Day 100: Choices

3:00 PM

It has been 100 days since I moved forward with my life and walked away from everything I thought I had wanted, and I couldn’t be happier. This isn’t about negativity or ill-thoughts related to my former relationship. Rather, this happiness is proportionate to the growth I experienced and the perspective I gained about myself following the end of the relationship. In a few days I will accept my first job offer that will propel my life in directions I cannot predict. Our choices drive the lives we live and I continue to feel confident about mine.
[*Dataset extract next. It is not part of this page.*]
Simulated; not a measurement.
{"material": "amorphous Ta₀.₇Si₀.₃O₂.₀₁N₀.₂₂ on GaN", "family": "amorphous insulators on GaN and silicon carbide", "design": {"channel": "GaN", "host": "Ta", "guest": "Si", "share": 0.3, "nitrogen": 0.1}, "what": "one periodic stack of amorphous Ta₀.₇Si₀.₃O₂.₀₁N₀.₂₂ and GaN(0001), with two interfaces", "formula": "Ga120Ta23H18N129O73Si10", "method": "Quenched from the melt with the learned potential PET-MAD, and partly relaxed in r²SCAN with the channel's inner planes held. The barriers use this stack's line-up, HSE06 edges for the channel, and dielectric-dependent PBE0 edges for the vibrating glass. The channel is two mirrored halves, whose backs are capped with hydrogen and face each other across a gap.", "check_against_measurements": {"summary": "Barriers for holes were compared with 18 photoemission values from three groups, mostly of simple oxides on GaN. A change of insulator within one group's values was 0.63 eV off, against 1.03 eV for predicting no change, but among the metal oxides alone it was hardly better than predicting no change. Barriers for electrons failed the same check (1.6 eV off, no better than no change), and oxynitrides, the interface's own dipole and the other properties are unchecked.", "properties": {"barrier for holes": {"bar": "missed, with an error in a change of 0.63 eV, where 0.5 was allowed and predicting no change gives 1.03", "least_change_taken_as_resolved": "0.65 eV"}}, "failed": {"barrier for electrons": "an error in a change of 1.63 eV, against a bar of 0.50 and 1.60 for predicting no change"}}, "known_limit": "Against 12 measured cases on GaN and SiC, ten of this method's conduction edges were within about 0.8 eV, as often high as low. MgO's was about 3 eV too low, and that of an oxide of Al and Ti 1.5 eV too high. So a change in the barrier for electrons between insulators was no better than predicting none.", "caveats": ["By our own rule, a cell is partly crystallised if its cations' strongest Bragg peak is over half a perfect crystal's. Glassy ones have 0.15 to 0.4 of it, and some lie between.", "The hybrid's gaps of these glasses can miss those of real films by about 2 eV either way. Silica's is 9.9 eV against a measured 8.9 (Afanas'ev and Stesmans, 2000), and MgO's barriers on GaN are 2.3 eV for holes and 0.1 for electrons, against a measured 1.2 and 2.8 (Supardan and colleagues, 2019)."], "against_photoemission": "This very pair wasn't compared. In the check's Ta₂O₅ on GaN, the insulator's conduction edge over the channel's valence edge is 0.78 eV above one group's measured value, and the barrier for holes is 0.44 eV above one group's measured value. Nitrogen moves the valence edge, and this design may miss by another amount.", "quench_ps": 13.8, "partly_crystallised": false, "strongest_bragg_peak_of_the_cations": 0.197, "barriers_ev": {"electrons": 1.314, "holes": 1.103}, "r2scan_gap_at_one_k_point_ev": 2.016, "largest_force_left_ev_angstrom": 0.097, "structure_from_learned_potential": {"lattice_angstrom": [[9.567, 5.524, 0.0], [-9.567, 5.524, 0.0], [0.0, 0.0, 45.843]], "sites_fractional": [["Ga", 0.9954, 0.503, 0.612], ["Ga", 0.1673, 0.8357, 0.6103], ["Ga", 0.999, 0.9994, 0.6068], ["Ga", 0.1691, 0.334, 0.6122], ["Ga", 0.3335, 0.672, 0.6113], ["Ga", 0.3332, 0.1683, 0.6089], ["Ga", 0.4982, 0.5031, 0.614], ["Ga", 0.6635, 0.8321, 0.6096], ["Ga", 0.5011, 0.0045, 0.6084], ["Ga", 0.6671, 0.3315, 0.616], ["Ga", 0.826, 0.6662, 0.6122], ["Ga", 0.8385, 0.1622, 0.6141], ["N", 0.1643, 0.6672, 0.598], ["N", 0.3324, 0.0005, 0.5957], ["N", 0.1655, 0.1693, 0.5958], ["N", 0.3332, 0.5042, 0.5987], ["N", 0.4993, 0.8361, 0.5968], ["N", 0.5033, 0.3375, 0.5997], ["N", 0.6608, 0.6642, 0.5971], ["N", 0.8308, 0.9975, 0.5966], ["N", 0.6747, 0.1705, 0.5992], ["N", 0.827, 0.4983, 0.5981], ["N", 0.997, 0.8284, 0.5973], ["N", 0.0003, 0.335, 0.6002], ["Ga", 0.1661, 0.6664, 0.5553], ["Ga", 0.3328, 0.9998, 0.5541], ["Ga", 0.167, 0.1679, 0.5542], ["Ga", 0.3339, 0.5006, 0.5558], ["Ga", 0.4998, 0.8333, 0.5546], ["Ga", 0.5022, 0.3352, 0.5563], ["Ga", 0.6658, 0.6655, 0.5551], ["Ga", 0.8323, 0.0001, 0.5545], ["Ga", 0.6692, 0.1689, 0.556], ["Ga", 0.8317, 0.4993, 0.5559], ["Ga", 0.9992, 0.8313, 0.5548], ["Ga", 1.0, 0.3334, 0.5564], ["N", 0.0, 0.5, 0.5414], ["N", 0.1667, 0.8333, 0.5414], ["N", 0.0, 0.0, 0.5414], ["N", 0.1667, 0.3333, 0.5414], ["N", 0.3333, 0.6667, 0.5414], ["N", 0.3333, 0.1667, 0.5414], ["N", 0.5, 0.5, 0.5414], ["N", 0.6667, 0.8333, 0.5414], ["N", 0.5, 0.0, 0.5414], ["N", 0.6667, 0.3333, 0.5414], ["N", 0.8333, 0.6667, 0.5414], ["N", 0.8333, 0.1667, 0.5414], ["Ga", 0.0, 0.5, 0.4987], ["Ga", 0.1667, 0.8333, 0.4987], ["Ga", 0.0, 0.0, 0.4987], ["Ga", 0.1667, 0.3333, 0.4987], ["Ga", 0.3333, 0.6667, 0.4987], ["Ga", 0.3333, 0.1667, 0.4987], ["Ga", 0.5, 0.5, 0.4987], ["Ga", 0.6667, 0.8333, 0.4987], ["Ga", 0.5, 0.0, 0.4987], ["Ga", 0.6667, 0.3333, 0.4987], ["Ga", 0.8333, 0.6667, 0.4987], ["Ga", 0.8333, 0.1667, 0.4987], ["N", 0.1667, 0.6667, 0.4848], ["N", 0.3333, 1.0, 0.4848], ["N", 0.1667, 0.1667, 0.4848], ["N", 0.3333, 0.5, 0.4848], ["N", 0.5, 0.8333, 0.4848], ["N", 0.5, 0.3333, 0.4848], ["N", 0.6667, 0.6667, 0.4848], ["N", 0.8333, 1.0, 0.4848], ["N", 0.6667, 0.1667, 0.4848], ["N", 0.8333, 0.5, 0.4848], ["N", 0.0, 0.8333, 0.4848], ["N", 1.0, 0.3333, 0.4848], ["Ga", 0.1667, 0.6667, 0.4421], ["Ga", 0.3333, 1.0, 0.4421], ["Ga", 0.1667, 0.1667, 0.4421], ["Ga", 0.3333, 0.5, 0.4421], ["Ga", 0.5, 0.8333, 0.4421], ["Ga", 0.5, 0.3333, 0.4421], ["Ga", 0.6667, 0.6667, 0.4421], ["Ga", 0.8333, 1.0, 0.4421], ["Ga", 0.6667, 0.1667, 0.4421], ["Ga", 0.8333, 0.5, 0.4421], ["Ga", 0.0, 0.8333, 0.4421], ["Ga", 1.0, 0.3333, 0.4421], ["N", 0.0, 0.5, 0.4281], ["N", 0.1667, 0.8333, 0.4281], ["N", 0.0, 0.0, 0.4281], ["N", 0.1667, 0.3333, 0.4281], ["N", 0.3333, 0.6667, 0.4281], ["N", 0.3333, 0.1667, 0.4281], ["N", 0.5, 0.5, 0.4281], ["N", 0.6667, 0.8333, 0.4281], ["N", 0.5, 0.0, 0.4281], ["N", 0.6667, 0.3333, 0.4281], ["N", 0.8333, 0.6667, 0.4281], ["N", 0.8333, 0.1667, 0.4281], ["Ga", 0.0, 0.5, 0.3854], ["Ga", 0.1667, 0.8333, 0.3854], ["Ga", 0.0, 0.0, 0.3854], ["Ga", 0.1667, 0.3333, 0.3854], ["Ga", 0.3333, 0.6667, 0.3854], ["Ga", 0.3333, 0.1667, 0.3854], ["Ga", 0.5, 0.5, 0.3854], ["Ga", 0.6667, 0.8333, 0.3854], ["Ga", 0.5, 0.0, 0.3854], ["Ga", 0.6667, 0.3333, 0.3854], ["Ga", 0.8333, 0.6667, 0.3854], ["Ga", 0.8333, 0.1667, 0.3854], ["N", 0.1667, 0.6667, 0.3715], ["N", 0.3333, 1.0, 0.3715], ["N", 0.1667, 0.1667, 0.3715], ["N", 0.3333, 0.5, 0.3715], ["N", 0.5, 0.8333, 0.3715], ["N", 0.5, 0.3333, 0.3715], ["N", 0.6667, 0.6667, 0.3715], ["N", 0.8333, 1.0, 0.3715], ["N", 0.6667, 0.1667, 0.3715], ["N", 0.8333, 0.5, 0.3715], ["N", 0.0, 0.8333, 0.3715], ["N", 1.0, 0.3333, 0.3715], ["H", 0.3333, 1.0, 0.3492], ["H", 0.1667, 0.1667, 0.3492], ["H", 0.3333, 0.5, 0.3492], ["H", 0.5, 0.8333, 0.3492], ["H", 0.6667, 0.6667, 0.3492], ["H", 0.6667, 0.1667, 0.3492], ["H", 0.8333, 0.5, 0.3492], ["H", 0.0, 0.8333, 0.3492], ["H", 1.0, 0.3333, 0.3492], ["Ga", 0.0008, 0.5042, 0.9992], ["Ga", 0.1716, 0.8399, 0.9997], ["Ga", 0.0056, 0.0053, 0.9996], ["Ga", 0.1704, 0.3349, 0.0006], ["Ga", 0.3338, 0.6684, 0.9989], ["Ga", 0.3383, 0.1699, 0.0015], ["Ga", 0.5053, 0.5058, 0.0014], ["Ga", 0.6676, 0.8345, 0.9997], ["Ga", 0.5043, 0.0006, 0.0033], ["Ga", 0.6739, 0.3349, 0.002], ["Ga", 0.8336, 0.6649, 0.9985], ["Ga", 0.8388, 0.1704, 0.9963], ["N", 0.1673, 0.6693, 0.0129], ["N", 0.3362, 0.0026, 0.0152], ["N", 0.1716, 0.1697, 0.0153], ["N", 0.3348, 0.5041, 0.0141], ["N", 0.499, 0.8306, 0.0147], ["N", 0.5067, 0.3375, 0.0146], ["N", 0.6721, 0.6708, 0.014], ["N", 0.8357, 0.0028, 0.0128], ["N", 0.6738, 0.1663, 0.0144], ["N", 0.8399, 0.5053, 0.0154], ["N", 0.0013, 0.8346, 0.0124], ["N", 0.0028, 0.3384, 0.0124], ["Ga", 0.1667, 0.6668, 0.056], ["Ga", 0.3332, 0.0002, 0.0572], ["Ga", 0.1671, 0.1668, 0.057], ["Ga", 0.3333, 0.5008, 0.0565], ["Ga", 0.4997, 0.832, 0.0568], ["Ga", 0.501, 0.3339, 0.0569], ["Ga", 0.6681, 0.6675, 0.0564], ["Ga", 0.8336, 0.0008, 0.0556], ["Ga", 0.6688, 0.1669, 0.0567], ["Ga", 0.8349, 0.5015, 0.057], ["Ga", 0.9998, 0.8332, 0.0557], ["Ga", 0.9997, 0.3338, 0.0557], ["N", 0.0, 0.5, 0.0706], ["N", 0.1667, 0.8333, 0.0706], ["N", 0.0, 0.0, 0.0706], ["N", 0.1667, 0.3333, 0.0706], ["N", 0.3333, 0.6667, 0.0706], ["N", 0.3333, 0.1667, 0.0706], ["N", 0.5, 0.5, 0.0706], ["N", 0.6667, 0.8333, 0.0706], ["N", 0.5, 0.0, 0.0706], ["N", 0.6667, 0.3333, 0.0706], ["N", 0.8333, 0.6667, 0.0706], ["N", 0.8333, 0.1667, 0.0706], ["Ga", 0.0, 0.5, 0.1133], ["Ga", 0.1667, 0.8333, 0.1133], ["Ga", 0.0, 0.0, 0.1133], ["Ga", 0.1667, 0.3333, 0.1133], ["Ga", 0.3333, 0.6667, 0.1133], ["Ga", 0.3333, 0.1667, 0.1133], ["Ga", 0.5, 0.5, 0.1133], ["Ga", 0.6667, 0.8333, 0.1133], ["Ga", 0.5, 0.0, 0.1133], ["Ga", 0.6667, 0.3333, 0.1133], ["Ga", 0.8333, 0.6667, 0.1133], ["Ga", 0.8333, 0.1667, 0.1133], ["N", 0.1667, 0.6667, 0.1273], ["N", 0.3333, 1.0, 0.1273], ["N", 0.1667, 0.1667, 0.1273], ["N", 0.3333, 0.5, 0.1273], ["N", 0.5, 0.8333, 0.1273], ["N", 0.5, 0.3333, 0.1273], ["N", 0.6667, 0.6667, 0.1273], ["N", 0.8333, 1.0, 0.1273], ["N", 0.6667,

Often I make choices without reflecting upon them, especially when the decision is mundane. This has led me astray when taking this same passive and thoughtless approach to much larger choices, such as who I date or how I interact with family. I noticed myself slipping back into this passive action state with the my family recently, when tired or stressed speaking to them in irritated tones. I try to hear what they say to me without the tone, the fear of disappointment and disapproval, and the sting of previous pain. Lately, I have failed leading to arguments and hurt feelings. I have gotten caught up in wanting to control what they say as opposed to just listening. I choose to refocus on hearing the content of what they say while trying to separate the emotion those words might stir.

Choice is also at the forefront of my romantic life and I have vacillated between practicing great intentionality and enjoying the ride associated with dating. I have been working on balancing these two approaches. Not having expectations but feeling hopeful about potential, not limiting myself to checklist evaluations of potential partners, and letting my in-person interactions guide the direction the relationship may take. I have realized that when I first started dating again, I was choosing comfort and routine over checking in with how I was reacting and responding to the men I was dating. Maybe this was rebounding, maybe it was seeking the homeostasis I felt in my long-term relationship, or perhaps I was just too distracted to truly evaluate what was happening. I choosing now to pay more attention to the pace, the volition, with which relationships form. Am I merely feeling more attracted or attached to someone because we have been seeing each other more frequently? Am I making sure to articulate my need and desires from the start of the relationship to give the person a chance to fulfil or deny them? Am I doing the things that earn me a place in a new partner’s life, and are they earning a place in mine?

Being mindful and intentional with all these choices is bound to be complicated by starting a new job. Yet another major thing to balance and incorporate, many people do it but not all do it successfully. Time will tell what camp I fall into.